Archive for November, 2004
6 Nov, 2004
Keeping Evil Thoughts to Oneself
I listened as my friend told me how terrible so-and-so was. How he was “all talk, no action”, and that he dreaded the thought of his pairing up with so-and-so during certain times.
I wondered if I should have been listening to this.
Too many times have I been subjected through this behind-the-back bad-mouthing only to build up a certain bias against the person being bad-mouthed, even after I consciously build up resistance to this gossip.
I make it a personal promise never to talk behind another’s back, unless it benefits that other. If you talk bad behind another’s back, it shows more of your own character than the person you are talking about.
6 Nov, 2004
Fieldcamp
I came back from fieldcamp just yesterday. Quite far from what I had expected — it was pure hell.
It is a wonder I managed to go through all of it without breaking at some point; I was absolutely tempted to just scream and shout and act like I had really lost it. Alas, I maintained my sane fascade and pushed through… just.
It was not so much the physical aspects of fieldcamp that made it so hellish; it was more of a mind game, me versus myself. My fondness for cleanliness and hygiene, so long held sacred by me, had to be cast aside, replaced by dirt and grime.
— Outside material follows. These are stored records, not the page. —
Estimates, from a fitted model

Columns: ML-estimated longitudinal sound velocity [m/s]; ML-estimated thermal conductivity [W/(m K)]; ML-estimated bulk modulus B [GPa]
Ge0.98SeSi0.02: 3200 1.61 36.0
Hg1 Ni3 Se6: 3800 5.7 78
V4Cu2.4Co0.6AgO12: 7546 2.55 223
As1 Bi1 O1: 3500 1.51 77
Cr1 Cs1 Te2: 3100 1.24 31.0
Al5 Cr2 Gd3 O15: 7313 3.20 189
Rb8SnSb4: 2500 0.53 15.2
cubic In0.96Al0.04 (Fm-3m): 2600 57 42.1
Estimates, from a fitted model

Columns: ML-estimated linear thermal expansion coefficient [10⁻⁶/K]; ML-estimated atomic volume [Å³]; ML-estimated thermal conductivity λ [W/(m K)]; ML-estimated formation energy [eV/atom]
Ni0.18Zn0.82O | 9.2 10.86 7.8 -1.7
Y1.98Hf0.02Fe17N3.1 | 10.0 12.40 7.0 -0.22
HHg | 35.2 16.08 9.6 0.18
EuGa2GeS6 | 10.2 22.4 1.16 -1.2
Ni0.48Mo0.52S2 | 12.8 17.75 5.1 -0.57
Co0.9Pt0.1 | 11.7 11.69 66 -0.05
Al1.036Ni0.8244Fe0.0916Pt0.046 | 12.8 12.54 26.8 -0.60
Mo0.75V0.25 | 6.3 15.05 121 -0.10
Fe2N0.65Ca0.0081C0.2619 (P-31m, #162) | 17.6 9.88 6.2 -0.04
V5SiGa2 | 9.9 13.97 5.8 -0.41
Ti0.9Nb0.1 | 9.9 17.58 12.1 -0.02
Zn3Sn2Se2 | 15.0 23.7 8.4 -0.39
SrTiF6 | 10.8 13.67 2.02 -3.8
Er2CuO4 | 11.9 12.11 6.2 -3.0
Ca2MgGe2O7 | 8.7 13.57 2.35 -2.7
Ti0.6Al0.4ZrF7 | 6.1 13.76 2.46 -3.8
As3N5 | 15.8 13.68 20.6 0.38
GeMn5 | 17.9 12.99 7.5 -0.12
Ca2Tl2O5 (Pnma) | 12.2 14.13 2.44 -1.9
CeAu2.2Si1.4Ge0.6 | 14.0 19.35 12.6 -0.58
Al1.98Fe0.02SiO5 | 7.2 10.13 9.0 -3.4
Co3CrO6 | 12.1 11.02 3.66 -1.5
Mn7Zr(LaO3)6 | 11.7 13.38 2.14 -3.0
RbYb(WO4)2 | 10.2 13.48 3.00 -2.8
BaZn(CO3)2 | 16.9 12.28 1.95 -2.1
AlVO4 | 6.9 11.49 4.45 -2.8
Ca2Bi6Se5O26 | 13.0 14.10 1.15 -1.4
CuH8O4F2 | 19.0 8.28 2.46 -1.2
Fe0.9Ni0.1 | 11.6 11.92 54 -0.01
Si0.94Ge0.06Co4C4 | 8.9 9.30 8.6 0.04
Sm0.97Lu0.03 | 12.4 33.2 7.8 -0.04
As0.96F0.04 | 16.5 23.4 2.67 -0.06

Q: What does ML-r2SCAN give for NiCeN (space group No. 131)?
A: The shear modulus μ is 58 GPa.

Task: estimate the ML-r2SCAN+rVV10 with HSE06 band edges result for the P63/mmc nickel arsenide (10-11)/Fm-3m barium sulfide (100) interface (remark: this method failed a lab check).
Answer: Ec − EF at the interface 1.02 eV

Task: estimate the ML-r2SCAN result for Cr2BiYO6 (space group No. 31).
Answer: compression modulus 190 GPa

Task: estimate the ML-r2SCAN+rVV10 result for amorphous Se38Te35Nb27 (remark: a learned potential made the glass).
Answer: E 28.8 GPa

Q: What does ML-r2SCANh give for AuCd5Ge5BO18 (space group No. 1)?
A: The predicted Eg is 2.76 eV.

Task: estimate the ML-r2SCAN result for SnAu2Ba5 (space group No. 140).
Answer: ωp 1.61 eV

Task: estimate the ML-r2SCAN with HSE06 band edges result for Y on K's site in K2TiO3 (space group Cmcm) (in the growth that favours it most) (remark: further charges may be stable).
Answer: E_form (EF at midgap) -1.56 eV

Task: estimate the ML-r2SCAN result for a dilute Mn solute in Zr (space group P63/mmc).
Answer: heat of solution with respect to the pure elemental solute 0.36 eV

Task: estimate the ML-G0W0 with spin-orbit coupling result for PbBaTlSbO6 (space group No. 216).
Answer: predicted Eg 2.16 eV

Task: estimate the ML-r2SCAN result for Ca8Pd2Sb (space group I4/mmm).
Answer: enthalpy of formation -0.53 eV/atom

Q: What does ML-PBEsol give for the (001) facet of Sn8NiY4 (space group No. 25)?
A: The workfunction is 4.24 eV.

Task: estimate the ML-r2SCAN+rVV10 result for amorphous Si0.65Na0.2B0.15O0.59N0.69 (remark: a learned potential made the glass).
Answer: E 112 GPa

Task: estimate the ML-r2SCAN+rVV10 result for the (01-18) facet of MnBiSe2 (space group No. 166).
Answer: workfunction 4.64 eV

Q: What does ML-r2SCAN+rVV10 with HSE06 band edges give for the Pnma titanium monosilicide (001)/Pnma thallium(III) fluoride (101) interface (remark: this method failed a lab check)?
A: The Ec − EF at the interface is -0.71 eV.

Task: estimate the ML-r2SCAN result for TcGa3N4 (space group No. 31).
Answer: predicted Eg 0.15 eV

Task: estimate the ML-r2SCAN+rVV10 with HSE06 band edges result for the P-3m1 MgAl2C2 (10-11)/P43212 zinc diphosphide (001) heterointerface, fit 2.
Answer: Ev(film) - Ev(substrate) 0.66 eV

Q: What does ML-r2SCAN give for the interface between Rh3Zn and a-HfSiO4 (remark: a learned potential made the glass)?
A: The work of separation W_sep without relaxation is 0.87 J m-2.

Q: What does ML-r2SCAN, from the Fermi surface give for FeAu3Mg6 (space group No. 5)?
A: The average plasma frequency ωp is 3.50 eV.

Q: What does ML-r2SCAN with HSE06 band edges give for Cd on As's site in LiAsSe2 (space group Cc) (in the growth that favours it most) (remark: further charges may be stable)?
A: The E_form (EF at midgap) is 0.80 eV.

Q: What does ML-r2SCAN give for Ru4NiSc5 (space group No. 157)?
A: The enthalpy of formation is -0.52 eV/atom.

Task: estimate the ML-r2SCAN+U result for calcium titanate (CaTiO3) (space group No. 15).
Answer: enthalpy of formation -3.37 eV/atom

Task: estimate the ML-r2SCAN result for In7Sc (space group No. 225).
Answer: enthalpy of formation -0.14 eV/atom

Q: What does ML-HSE06 give for BiMnRb (space group No. 129)?
A: The predicted Eg is 1.23 eV.

Q: What does ML-HSE06 give for SiSn2Pb2SO10 (space group No. 121)?
A: The predicted Eg is 4.18 eV.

## C2OCl6 (#5)
ML-HSE06 hybrid DFT results
predicted energy gap: 5.53 eV

## H19C11S2Cl2O5 (#2)
ML-HSE06 hybrid DFT results
predicted energy gap: 3.65 eV

## SrAl2H8 (P21/c)
ML-HSE06 hybrid DFT results
predicted energy gap: 5.07 eV

## Lu2MgWO4N2 (P21)
ML-HSE06 hybrid DFT results
predicted energy gap: 4.01 eV

## YS2 (P4/nmm)
ML-HSE06 hybrid DFT results
predicted energy gap: 0.00 eV

## Rb2LiCrI6 (rubidium lithium chromium iodide) (#12)
ML-HSE06 hybrid DFT results
predicted energy gap: 1.93 eV

## Hf2TiPd4Sb4 (hafnium titanium palladium antimonide) (#6)
ML-HSE06 hybrid DFT results
predicted energy gap: 0.00 eV

## Ca2CdZn2Se5 (calcium cadmium zinc selenide) (#119)
ML-DD-r²SCANH with spin-orbit coupling results
predicted energy gap: 2.87 eV

## BaThTe3 (barium thorium telluride) (#62)
ML-HSE06+D3 results
predicted energy gap: 1.28 eV

## SrYAgSe3 (strontium yttrium silver selenide) (#12)
ML-HSE06 hybrid DFT results
predicted energy gap: 1.40 eV

## Ba3Ca2BeAsP2N (C2/m)
ML-HSE06 hybrid DFT results
predicted energy gap: 1.29 eV

## NaCaSnON (R3m)
ML-GW (G₀W₀@r²SCAN) results
predicted energy gap: 2.98 eV

## Th3PN3 (R3m)
ML-GW (G₀W₀@r²SCAN) results
predicted energy gap: 1.86 eV

## Ni2GaAlS5 (nickel gallium aluminum sulfide) (#160)
ML-HSE06 hybrid DFT results
predicted energy gap: 1.88 eV

## Sr6Nb2O11 (strontium niobium oxide) (#1)
ML-HSE06 hybrid DFT results
predicted energy gap: 4.99 eV

## NdAgCl4 (neodymium silver chloride) (#143)
ML-HSE06 hybrid DFT results
remark: 4f levels left out
predicted energy gap: 4.71 eV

Estimates, from a fitted model

For each compound: ML-estimated fundamental band gap [electron volts]; ML-estimated bulk modulus B [GPa]
Ge3.96Si0.04P2.65, 1.07 51
LuHg3Br9, 3.26 14.6
Bi3CdK9Se10, 1.71 18.5
K4AlCr4Pd2Se24, 1.00 23.0
Ca0.03Sr1.97NiWO6, 3.18 153
Al0.83Tl0.17N, 3.55 185
PbHfS2.95Te0.05, 1.40 37.1
Zr1.42Sb0.58N3.03O0.12, 2.03 185
Ge4H3HgBr2O2, 2.50 17.9
Tl2SiAg2Se4, 1.77 27.1
WS1.1Se0.9, 1.84 56
Ca2Al0.15Ni0.85OsO6, 0.37 168
ZnCo0.04Al0.96PO, 2.34 102
Si0.95Ge0.05O2, 8.18 43.5
Ca2YO4 [I41/a], 5.01 116
KRb2Bi2AuBr12, 2.05 14.0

# Properties predicted by machine learning (not simulated directly)

[ML-DFT-HSE06] monoclinic TiGaAsO6 (P2_1/c): predicted band gap including spin-orbit coupling = 3.81 eV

* β-Al₁.₂₅Ga₀.₇₅O₃/β-Al₀.₂₅In₀.₅Ga₁.₂₅O₃ heterojunction on a (010) β-Al₀.₅In₀.₂₅Ga₁.₂₅O₃ substrate: an ML model of a dielectric-dependent hybrid + spin-orbit coupling (remark: this method failed a lab check) conduction-band edge of β-Al₀.₂₅In₀.₅Ga₁.₂₅O₃ above that of β-Al₁.₂₅Ga₀.₇₅O₃ -1.5 eV
* PbHf0.75Sn0.25O3/KTaO3 on KNbO3(001): an ML model of a dielectric-dependent hybrid + spin-orbit coupling (remark: this method failed a lab check) conduction-band edge of KTaO₃ above that of PbHf₀.₇₅Sn₀.₂₅O₃ -0.2 eV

Properties predicted by machine learning for real and hypothetical materials

According to ML-r²SCAN+rVV10, Ga14Se86 glass (remark: a learned potential made the glass) has a tensile modulus of 16.0 GPa.

According to ML-r²SCAN+rVV10, amorphous Zr37In13Te50 (remark: a learned potential made the glass) has a tensile modulus of 44.5 GPa.

According to ML-r²SCAN+rVV10, In10Sn9Se81 glass (remark: a learned potential made the glass) has a tensile modulus of 18.6 GPa.

At the ML-r2SCAN level, amorphous Fe34Si28Ni20Zr18 (remark: a learned potential made the glass; the modulus is about 15% above a fully relaxed glass's) shows a tensile modulus of 142 GPa.

At the ML-r²SCAN+rVV10 level, 82TiO2–12.4Al2O3–5.6TeO2 glass (mol%) (remark: a learned potential made the glass) shows a tensile modulus of 124 GPa.

According to ML-r²SCAN+rVV10, amorphous Hf74Ba17Mo9 oxynitride with 50% N (remark: a learned potential made the glass) has a tensile modulus of 117 GPa.

According to ML-r²SCAN+rVV10, amorphous Sr61Nb39 oxide (remark: a learned potential made the glass) has a tensile modulus of 57 GPa.

At the ML-r²SCAN+rVV10 level, amorphous Si47Cu32Ta21 oxide (remark: a learned potential made the glass) shows a tensile modulus of 68 GPa.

Formula	Theory	Remark	Result
Rb2HgO2(001) on top of Cu2GeSe3(010)	ML-r²SCAN+rVV10 with HSE06 band edges	-	valence offset (film less substrate) -0.1 eV
ScGa/BeTe(001) Schottky contact	ML-r²SCAN with HSE06 band edges	this method failed a lab check	electron barrier 1.4 eV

Neural-network predictions for real and hypothetical materials (not calculations):

formula	space group	system	functional	formation energy [eV]
Nb3N2	Immm, No. 71	neutral nitrogen vacancy, N-rich limit	ML-r2SCAN meta-GGA	2.58
Ba2IrO6	Fm-3m, No. 225	neutral oxygen vacancy, O-rich limit	ML-r2SCAN meta-GGA	-0.05
BaZn3O4	P-43m	neutral O vacancy, O-rich	ML-r2SCAN meta-GGA	4.00
Ru2P2S	Pbcn, No. 60	neutral sulfur vacancy, S-rich limit	ML-r²SCAN+rVV10	3.43
Sc4AgGaGe4	P4/m	neutral Sc vacancy, Sc-rich	ML-r2SCAN meta-GGA	2.92
KHgAuSnTe4	C2, No. 5	neutral tellurium vacancy, Te-rich limit	ML-r²SCAN+rVV10	1.14
Y3PS3	R-3, No. 148	neutral sulfur vacancy, S-rich limit	ML-r2SCAN meta-GGA	4.45
Na2CaGeO4	Pmn21	neutral O vacancy, O-rich	ML-r2SCAN meta-GGA	4.33
Pa2SnSe3	Cmc2_1, No. 36	neutral protactinium vacancy, Pa-rich limit	ML-r2SCAN meta-GGA	2.05
TbAu2Si2	I4/mmm, No. 139	neutral silicon vacancy, Si-rich limit	ML-r2SCAN meta-GGA	0.76
CuScS2	P3m1	neutral Sc vacancy, Sc-rich	ML-r²SCAN+rVV10	6.69
BaBiO2Br	Pnma	neutral Bi vacancy, Bi-rich	ML-r²SCAN+rVV10	5.63
LuMgMo2RuO10	P2/c, No. 13	neutral ruthenium vacancy, Ru-rich limit	ML-r2SCAN meta-GGA	1.96
CdRuS	P1, No. 1	neutral ruthenium vacancy, Ru-rich limit	ML-r²SCAN+rVV10	0.94
barium tantalum gallium silicate	P321, No. 150	neutral silicon vacancy, Si-rich limit	ML-r2SCAN meta-GGA	12.84
Zr3Cu4Al2	P-62m, No. 189	neutral zirconium vacancy, Zr-rich limit	ML-r2SCAN meta-GGA	3.24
ML estimates for materials that may not exist (not simulated directly):

crystal & space group & case & functional & remark & result \\
\hline
Ni3Rh2Cd3 & R3m & (01-12) surface & ML-r2SCAN & - & γ_surf 1.35 J/m^2 \\
Sr₇La₂In₄Cu₂Pt₅ & P-4m2, tetragonal & - & ML-r2SCAN & - & elastic shear modulus 20.2 GPa \\
rhombohedral LiCoO₂(10-14) contacted by face-centered cubic Ag(111) & - & - & ML-r2SCAN+rVV10 with HSE06 band edges & this method failed a lab check & ΦBn 1.78 eV \\
IrZn & P2₁3, cubic & (201) slab & ML-r2SCAN & - & work function Φ 4.82 eV \\
HfMo2 on 4H-SiC(000-1) & - & - & ML-r2SCAN with HSE06 band edges & this method failed a lab check & ΦBn 1.55 eV \\
La₃GaN₄ & Cm, monoclinic & neutral Vac(N), in the nitrogen-rich limit & ML-r2SCAN & - & formation energy E_f 1.61 eV \\
GaVO₃Se & P1, triclinic & evaluated at temperature T = 300 K & ML-r2SCAN & - & lattice thermal conductivity κl in the absence of isotopic disorder 4.0 W/(m K) \\
Pd5S8 & C2/m & (20-1) surface & ML-r2SCAN & - & γ_surf 0.30 J/m^2 \\
crystalline IrY in contact with a-HfO₂ & - & - & ML-r2SCAN & a learned potential made the glass & unrelaxed work of adhesion 3.87 J/m^2 \\
MnPd₆Pt & Fm-3m, cubic & neutral Vac(Pt), in the platinum-rich limit & ML-r2SCAN & - & formation energy E_f 1.54 eV \\
YGd3Ir2 & Ibam & - & ML-r2SCAN & - & ħω_p 2.48 eV \\
cubic CaSe(100) contacted by hexagonal NiSb(10-10) & - & - & ML-r2SCAN+rVV10 with HSE06 band edges & this method failed a lab check & ΦBn 1.91 eV \\
crystalline Zr₃MoC₄ in contact with a-Al₂O₃ & - & - & ML-r2SCAN & a learned potential made the glass; this method failed a lab check & EWF 3.91 eV \\
magnesium indate (MgIn₂O₄) & Fd-3m, cubic & neutral Vac(O), in the oxygen-rich limit & ML-r2SCAN & - & formation energy E_f 4.75 eV \\
HfY in contact with a-HfO₂ & - & - & ML-r2SCAN & a learned potential made the glass; this method failed a lab check & EWF 3.31 eV \\
Cs₄SnPb₂S₆ & C2, monoclinic & (010) slab & ML-r2SCAN & - & γ_surf 0.16 J/m^2 \\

# Predictions of a model fitted to DFT for known or invented materials

BaPd2Se4 (001) (P2_1/m), from the bulk band edges; ML-r²SCAN+rVV10; ionization potential (IP): 3.37 eV
Ba3AlSb3 (201) (Cmce), from the bulk band edges; ML-r²SCAN+rVV10; ionization potential (IP): 3.31 eV
Ag2Co3(Ta2O7)2 (001) (P-1), from the bulk band edges; ML-HSE06; ionization potential (IP): 6.14 eV
AgInO2 (11-20) (R-3m), from the bulk band edges; ML-HSE06; ionization potential (IP): 5.71 eV
RbO2 (101) (Pnnm), from the bulk band edges; ML-r2SCAN; ionization potential (IP): 3.56 eV
Hg2GeS4 (Pnma), (121) surface, from the bulk band edges; ML-HSE06; ionization potential (IP): 6.80 eV
CsMgP (104) (P4/nmm), from the bulk band edges; ML-r2SCAN; ionization potential (IP): 2.89 eV
Ba2CaSb2 (010) (P2_1/c), from the bulk band edges; ML-HSE06; ionization potential (IP): 3.44 eV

And the feeling of powerlessness, that one cannot do anything to escape one’s circumstances, was horrible. To go against anyone ranked higher, would constitute and offence — no longer can you fight individuals; to stand up now would be standing up against the government, standing up against the country.
I wonder though, when the time comes, if I would stay and fight a war for Singapore — just what is it that makes one willing to die for a country?